The problem is that only counting top 8 appearances tells you a function of both quality AND popularity. Suppose there are 100 decks running the Green splash and 1 deck running the white splash. 2 Green decks make the Top 8, and the only white splash deck also makes the top 8, I would think that's evidence that the white splash is better than the green splash.
If you're ONLY looking at a raw top 8 count, you might do something stupid like conclude that green splash is better (or even twice as good). Clearly you can't only look at top 8 count when concluding whether a deck (or worse a card within a deck) is good or bad.
Unfortunately, we don't have complete metagame breakdown for every deck. So it's not that easy. We have to make up some method that will isolate quality from popularity. I did that. Your method looks at the popularity of the deck multiplied by the quality (actually, it's a power function of quality). My analysis looks only at the quality.
But if you'd like, we can do a head to head comparison between your method of counting top 8s and my method of actually looking at whether or not the cards are winning. I found a good candidate, within my data. It's the only conclusion from my data that I'm 95% confident about.
Relic of Progenitus made more Top 8s than Kira, but I'm 95% sure that decks running Relic do worse than decks running Kira.
According to you, Relic is a better card, because it made more Top 8s.
According to me, it's a worse card because after making the top 8, it crapped out over half the time, whereas any deck running Kira was a 2:1 favorite. I hypothesize that Relic made more top 8s because it's played far more than Kira.
Most of this makes perfect sense, there are a couple points I would refine a little bit.
For one thing, if you have reason to suspect Jitte is actually going to be good in your meta (and it legitimately might be, it just depends), I think you can still run it in the sideboard of the white splash list. I think space would be too tight in the maindeck, but some enterprising people might cut two cards from the main and run maindeck Jitte in the white splash. For example, if my meta was just crawling with Goblins and Elves, I could see doing some shit like that.
Anyhow. On another note, Kira really is that good from when I've used her. Especially now that point removal spells are the one of the most common things we have to worry about. I find untapping Merfolk with Reejy isn't a very common play, I usually use his trigger to untap my land or tap down their blockers. So no fret there. I can't really speak to how often people are using Sovereign's ability, but it seems like a small loss for the huge gain of Kira's pseudo-shroud.

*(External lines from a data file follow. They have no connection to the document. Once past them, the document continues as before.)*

First-principles data

Calculations on a neutral vacancy on the Ce sublattice (V_Ce) in Ce2ZrS6 (space group P-3m1) (36-atom cell, chemical potentials of the pure elements) with MACE-MPA-0 (machine-learned potential) yield a formation enthalpy of 7.7 eV.

With LAK, we obtain for neutral As on the Ni site (As_Ni) in niccolite (NiAs) (32-atom host supercell, Ni-rich regime) (remark: doubtful: it includes the strain energy of another functional's geometry) a formation enthalpy of 3.3 eV.

With SevenNet-0 (machine-learned potential), we obtain for neutral In on the Ti site (In_Ti) (site 1 of 2) in Ti4InAlN2 (space group P-6m2) (32-atom cell, chemical potentials of the pure elements) a formation enthalpy of 3.3 eV.

Calculations on a neutral La self-interstitial (La_i) in tetragonal LaOF (24-atom cell, chemical potentials of the pure elements) with DFT (PBEsol) yield a formation enthalpy of 4.6 eV.

Calculations on a neutral vacancy on the Se sublattice (V_Se) (2-fold site) in CsFeSe2 (space group Immm) (32-atom cell, chemical potentials of the pure elements) with DFT (LDA) (remark: doubtful: it includes the strain energy of another functional's geometry) yield a formation enthalpy of 2.3 eV.

Calculations on a neutral vacancy on the O sublattice (V_O) (site 2 of 4) in orthorhombic LaTaO4 (24-atom cell, chemical potentials of the pure elements) with SCAN (remark: doubtful: it includes the strain energy of another functional's geometry) yield a formation enthalpy of 6.8 eV.

Calculations on a neutral O vacancy (site 2 of 9) in La5YO9 (space group P3m1) (45-atom cell, from the pure elements) with DFT (PBE) yield a formation enthalpy of 6.4 eV.

Calculations on a neutral interstitial Li atom (Li_i) in GaAlN2 (space group P3m1) (36-atom cell, chemical potentials of the pure elements) with DFT (LDA) (remark: doubtful: it includes the strain energy of another functional's geometry) yield a formation enthalpy of 2.6 eV.

With MACE-MPA-0 (machine-learned potential), we obtain for a neutral vacancy on the O sublattice (V_O) (site 1 of 9) in LaYO3 (space group P1) (30-atom cell, chemical potentials of the pure elements) a formation enthalpy of 6.1 eV.

Calculations on a neutral Cu interstitial in SnSi7 (space group Cmm2) (24-atom cell, Sn-rich) with MS2 (remark: doubtful: it includes the strain energy of another functional's geometry) yield a formation enthalpy of 1.5 eV.

Calculations on a neutral vacancy on the Li sublattice (V_Li) (site 2 of 2) in Li2TaNbO6 (space group R3) (40-atom cell, chemical potentials of the pure elements) with DFT (PBE) (remark: doubtful: it includes the strain energy of another functional's geometry) yield a formation enthalpy of 5.1 eV.

Calculations on a neutral vacancy on the O sublattice (V_O) (next to 1 Mg and 3 Zn) in MgZn3O4 (space group Pmm2) (-1% biaxial (001) strain, 32-atom supercell, elemental reference states) with DFT (LDA) (remark: doubtful: it includes the strain energy of another functional's geometry) yield a formation enthalpy of 5.0 eV.

With DFT (PBE), we obtain for a neutral Si-on-Zr antisite in ZrSiO4 (space group I41/amd) (36-atom cell, from the pure elements) (remark: doubtful: it includes the strain energy of another functional's geometry) a formation enthalpy of 6.7 eV.

Calculations on neutral Te on the Se site (Te_Se) (site 1 of 4) in WMoSe2Te2 (space group P3m1) (48-atom cell, chemical potentials of the pure elements) with WC (remark: doubtful: it includes the strain energy of another functional's geometry) yield a formation enthalpy of 0.7 eV.

With DFT (PBE), we obtain for a neutral vacancy on the Sr sublattice (V_Sr) in tetragonal SrTiO3 (40-atom cell, chemical potentials of the pure elements) a formation enthalpy of 8.3 eV.

With DFT (LDA), we obtain for a neutral vacancy on the Ga sublattice (V_Ga) (6-fold site) in Mg2Ga3AlO8 (space group Imm2) (28-atom cell, chemical potentials of the pure elements) a formation enthalpy of 9.8 eV.

With PET-MAD-S 1.6+D3(BJ) (machine-learned potential), we obtain for a neutral vacancy on the S sublattice (V_S) in Al4TeSe2S (space group P3m1) (32-atom cell, chemical potentials of the pure elements) a formation enthalpy of 4.6 eV.

Calculations on a neutral Ba vacancy in Ba2TiSnO6 (space group Amm2) (30-atom cell, from the pure elements) with DFT (PBE) (remark: doubtful: it includes the strain energy of another functional's geometry) yield a formation enthalpy of 8.5 eV.

Calculations on a neutral In self-interstitial (In_i) in Cd2InGa3O8 (space group R-3m) (28-atom cell, chemical potentials of the pure elements) with PBE+D3(BJ) (remark: doubtful: it includes the strain energy of another functional's geometry) yield a formation enthalpy of 4.7 eV.

Calculations on a neutral vacancy on the Ba sublattice (V_Ba) in BaSrSi4 (space group P2/m) (24-atom cell, chemical potentials of the pure elements) with DFT (PBE) (remark: doubtful: it includes the strain energy of another functional's geometry) yield a formation enthalpy of 2.6 eV.

With DFT (PBE), we obtain for neutral C on the N site (C_N) in Zr3CN (space group R-3) (30-atom cell, chemical potentials of the pure elements) (remark: doubtful: it includes the strain energy of another functional's geometry) a formation enthalpy of 1.9 eV.

Calculations on neutral Ge on the Sn site (Ge_Sn) in SnSi3C2Ge2 (space group P3m1) (32-atom cell, chemical potentials of the pure elements) with DFT (PBEsol) yield a formation enthalpy of -0.1 eV.

Calculations on a neutral interstitial Li atom (Li_i) in trigonal Se (27-atom cell, chemical potentials of the pure elements) with PBE+D3 (remark: doubtful: it includes the strain energy of another functional's geometry) yield a formation enthalpy of -0.7 eV.

With DFT (PBE), we obtain for a neutral vacancy on the S sublattice (V_S) in TaPtS2Se2 (space group P-3m1) (24-atom cell, chemical potentials of the pure elements) (remark: doubtful: it includes the strain energy of another functional's geometry) a formation enthalpy of 1.8 eV.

On still another note, I agree that in a combo/control meta, one is probably better off staying mono blue. I think bounce and extra counters are the strongest spells for the extra slots. As far as the extra counters though, I think one has to think about this and do some guesswork on what decks you think you'll play. I think against aggro/control decks, Spell Snare is probably the best extra counterspell, since those decks are largely defined by their two-drops. Against more pure control or combo decks though, I might try out Spell Pierce (although probably not against Storm decks, because they can mana ramp to avoid getting their stuff countered a lot of the time if they know you use Spell Pierce.)
Those are pretty much my only quibbles, my good sir.
Alright, thanks. I have actually taken statistics and probability theory before, just forgotten most of it. "Above 0.5 means it's probably relevant, below 0.1 means it's probably not" was basically all I was asking for in this case.
Would be sort of cool if someone started a Nate Silver-esque blog (or just thread) about various statistical things in Magic. I'd read it.
I disagree 100%. Has this ever happened to you? We still have 4 Wasteland, 3-4 Daze, 4 Cursecatcher, and possibly Stifles to slow them down. There's always FoW backup for whatever else they may be planning, but honestly I have never in tournament play had an ANT player ramp past a Spell Pierce. We have enough of a clock to force them into bad positions, and can seal the deal with a Standstill. Spell Pierce is awesome against combo.